For a minimum-phase system, both the phase and gain margins must be positive for the system to be stable. Negative margins indicate instability. Proper phase and gain margins ensure us against variations in the system components and are specified for definite values of frequency.
The two values bound the behavior of the closed-loop system near the resonant frequency. For satisfactory performance, the phase margin should be between 30° and 60°, and the gain margin should be greater than 6 dB. With these values, a minimum-phase system has guaranteed stability, even if the open-loop gain and time constants of the components vary to a certain extent. Although the phase and gain margins give only rough estimates of the effective damping ratio of the closed-loop system, they do offer a convenient means for designing control systems or adjusting the gain constants of systems.

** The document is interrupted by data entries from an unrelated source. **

We ran r²SCAN+rVV10 on a freestanding sheet of ordered SnPtS0.5Se3.5 [Cm] (1-layer slab) and found that its mean distance to the nearest neighbour is 2.510 Å, its height between the outermost atoms is 3.026 Å, its lattice constant a is 7.470 Å and its lattice constant b is 12.91 Å. We ran HSE06 on the neutral selenium vacancy (V_{Se}) (site 3 of 3) in Zn7Se6Te [Imm2] (28-atom cell, chemical potentials of the pure elements) (remark: doubtful: it includes the strain energy of another functional's geometry) and found that its formation energy is 3.70 eV. When the (100) surface of UFe2CSi [Cmcm] (7.3 Å film) is calculated with MACE-MPA-0 (machine-learned potential), the surface energy is 2.10 J/m². We ran MACE-MPA-0+D3(BJ) (machine-learned potential) on Lu2TiO5 [Cmcm] and found that its volume is 13.8 Å³ per atom.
Computed values

| Compound | Symmetry | System | Functional | Lowest zone-center optical phonon frequency (negative if imaginary) [cm⁻¹] |
|---|---|---|---|---|
| Ga2PAs | C2, monoclinic | - | PET-MAD-S 1.6 (machine-learned potential) | 79.65 |
| CoCuAl | P3m1 | - | PET-OMat-S (machine-learned potential) | 111.8 |
| Cu2InGaO4 | P2/m | - | DFT-LDA | 40.47 |
| h-BN-type MgO | - | -2.4% equibiaxial strain in (11-20) | rigid-ion Morse (force field) | 250.6 |
| Li2GaAlGe2 | R3m, rhombohedral | sheared by +5.4% between the [11-20] and [0001] axes | GGA-PBE | 59.36 |
| TaV2N3 | I4/mmm, tetragonal | - | PET-OMat-S (machine-learned potential) | -41.34 |
| ZrSiC2 | P-6m2 | - | DFT-LDA | -382.0 |
| InBPAs | R3m, rhombohedral | - | PBE+D3(BJ) | 70.20 |
| Ge | - | free-standing 2D crystal | GGA-PBEsol | -132.6 |
| TiPtSi | Pnma | -4.5% biaxial strain in the (001) plane | GGA-PBEsol | 90.23 |
| Sr2HfRuO6 | C2/m | - | MACE-MPA-0 (machine-learned potential) | 55.53 |
| HfAu2 | I4/mmm, tetragonal | - | GGA-PBEsol | 100.2 |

Simulation summary

Q: What does DFT-r2SCAN give for a Zn atom (bonded to 4 O; 2.79 Å from the defect) at interstitial H (charge -1; as a hydroxyl; nearest metals Zn at 2.3 Å, Ga at 2.5 Å, Zn at 2.8 Å, Ga at 2.9 Å and Ga at 3.2 Å) in amorphous InGaZnO4 (a-InGaZnO4) (remark: such values missed their lab check; a learned potential made the glass; it may ionize in a larger cell; metals trap two of the electrons, and in HSE06 such forms are almost never as stable as charge +1; includes a lasting rearrangement of the glass)?
A: The ⁶⁷Zn quadrupole coupling C_Q (eQV_zz/h) is -18.3 MHz and the electric field gradient asymmetry parameter is 0.80.

Q: What does LAK on r2SCAN geometries give for In2O3 (Ia-3) with Ge on 3.12% of the In sites (9.5×10²⁰ cm⁻³) (periodic array of neutral dopants, site beside 6 O, at the undoped r2SCAN lattice, site symmetry -3, no spin-orbit coupling) (remark: the same calculation in HSE06 missed its lab check; another form is close in energy, and other methods may prefer it)?
A: The Fermi level position above the VBM is 2.986 eV, the optical band gap widening is 1.085 eV, the optical (conductivity) effective mass of electrons is 0.394 m0 and the unscreened Drude plasma energy is 1.83 eV.

Q: What does r2SCAN+rVV10 give for a surface O atom (bonded to 3 Hf, and to Si of the adsorbate; 1.1 Å below the adsorbate-free surface's top heavy atom) beside the adsorbed product of the step O-H* + Si2Cl6 → O-Si(SiCl3)Cl2* + HCl (SiCl3 = trichlorosilyl) on OH-terminated m-HfO2(-111) (terminal OH: 2.3 nm⁻², bridging OH: 2.3 nm⁻²) (adsorption density 0.76 nm⁻²) (remark: the product may have lower forms)?
A: The shortest O–Hf bond length is 2.29 Å, the longest O–Hf bond length is 2.35 Å and the interatomic distance of the O-Si bond (substrate to adsorbate) is 1.76 Å.

Task: estimate the DFT-r2SCAN result for Ni on B's site in BN (F-43m) (neutral, 3 unpaired electrons).
Answer: off-center displacement of Ni 0.00 Å

Task: estimate the r2SCAN+rVV10 result for the 180° domain wall on the (100) plane in tetragonal Pb0.500Sr0.500TiO3 (180-site random alloy, single realization) (remark: not checked against measurements).
Answer: EDW 43 mJ/m²

Q: What does r2SCAN on r2SCAN+rVV10 geometries give for a surface Ni atom (bonded to 6 Al and 4 Ni, and to Cl and Ga of the adsorbate; 0.1 Å below the adsorbate-free surface's top heavy atom) beside reacted GaCl3 (split into Cl2Ga (on Al and Ni) and Cl (on Al and Ni)) on bare NiAl(110) (coverage 1.08 per nm²) (remark: other products may be lower)?
A: The Bader atomic charge q(Ni) in the electronic ground state is -1.26 e and the atoms-in-molecules (AIM) charge on Ni with the core vacancy present and its charge counted is -0.51 e.

Q: What does r2SCAN+rVV10 give for Cr(CO)6 adsorbed on Si(100)-(2×1), with one OH and one H on each dimer, and every OH on the same side of the row (coverage 0.85 per nm², intact) (remark: the clean slab may have lower forms)?
A: The adsorption-induced change in vacuum level, ΔE_vac is 0.03 eV.

Q: What does transition-state theory with Eckart tunneling on PBE0-D3(BJ)//ωB97X-D3(BJ) give for the gas-phase reaction HfCpCl3 + cyclo[NHSiH2NHSiH2] → Hf(cyclo[NSiH2NHSiH2])Cl3 + CpH (second reactant: a molecular model of a silazane ring of two Si; surface modeled: silicon nitride) (remark: not checked against measurements; a structure keeps a stray imaginary mode)?
A: The log10 rate constant (cm3 molecule-1 s-1, 100 °C, high-P limit) is -29.2, the log10 rate constant (cm3 molecule-1 s-1, 200 °C, high-P limit) is -26.4, the log10 rate constant (cm3 molecule-1 s-1, 300 °C, high-P limit) is -24.6 and the log10 rate constant (cm3 molecule-1 s-1, 400 °C, high-P limit) is -23.2.

Task: estimate the r2SCAN+rVV10 result for the band of the bend of GeH bonded to three Si (2 modes per cell) on Si0.5Ge0.5(100)-(2×1) with the single dangling bond of every dimer atom passivated by H (simulation cell of 1.2 nm²) (remark: not checked against measurements; this method's intensities are noisy on Si and Ge, and weak ones by twofold or more; one random arrangement of the alloy).
Answer: out-of-plane IR intensity per cell 0.3 km/mol

Task: estimate the PBE0-D3(BJ) result for the gas-phase reaction Co(MeCp)(cod) + H2 → CoH(cod) + MeCpH (cod: 1,5-cyclooctadiene).
Answer: magnitude of the imaginary vibrational frequency at the first-order saddle point 896 cm⁻¹, length of the cleaving H-H bond at the saddle point 1.315 Å, Co-C distance of the breaking bond at the TS 2.154 Å, dTS(C-H), forming bond 1.393 Å and dTS(Co-H), forming bond 1.528 Å

Task: estimate the transition-state theory with Eckart tunneling on ωB97M-V//ωB97X-D3(BJ) result for the gas-phase reaction Si(CH3)3(NHSi(CH3)3) + cyclo[OSiH2OSiH2OSiH2] → Si(CH3)3(NHSiH2OSiH2OSiH2OSi(CH3)3) (second reactant: a molecular model of a siloxane ring of three Si; surface modeled: silica) (remark: not checked against measurements).
Answer: log10 rate constant (cm3 molecule-1 s-1, 100 °C, high-P limit) -32.2, log10 rate constant (cm3 molecule-1 s-1, 200 °C, high-P limit) -29.0, log10 rate constant (cm3 molecule-1 s-1, 300 °C, high-P limit) -26.9 and log10 rate constant (cm3 molecule-1 s-1, 400 °C, high-P limit) -25.4

Q: What does rev-vdW-DF2//r2SCAN+rVV10 give for the reaction O-[C3H9Si]* + Ru(EtCp)2 → O-Ru(EtCp)* + [C3H9Si]EtCp (Ru(EtCp)2 = bis(ethylcyclopentadienyl)ruthenium) at a full inhibitor layer of (dimethylamino)trimethylsilane (bound by SiMe3(NMe2) + H* → SiC3H9* + C2H7N; 2.5 per nm²), less one molecule per cell, on OH-terminated α-cristobalite SiO2(101) (single silanols, 4.9 OH/nm²) (supercell area of 1.63 nm²) (remark: not checked against measurements; a higher saddle may lie on the way; from a constrained structure, not a true saddle)?
A: The transition-state energy relative to the separated reactants is 2.78 eV and the surface reaction barrier starting from the adsorbed state is 3.52 eV.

For minimum-phase systems, the magnitude and phase characteristics of the open loop transfer function are definitely related. The requirement that the phase margin be between 30° and 60° means that in a Bode diagram the slope of the log-magnitude curve at the gain crossover frequency should be more gradual than -40 dB/ decade.
In most practical cases, a slope of -20 dB/decade is desirable at the gain crossover frequency for stability. If it is -40 dB/decade, the system could be either stable or unstable. (Even if the system is stable, however, the phase margin is small.) If the slope at the gain crossover frequency is -60 dB/decade or steeper, the system is most likely unstable.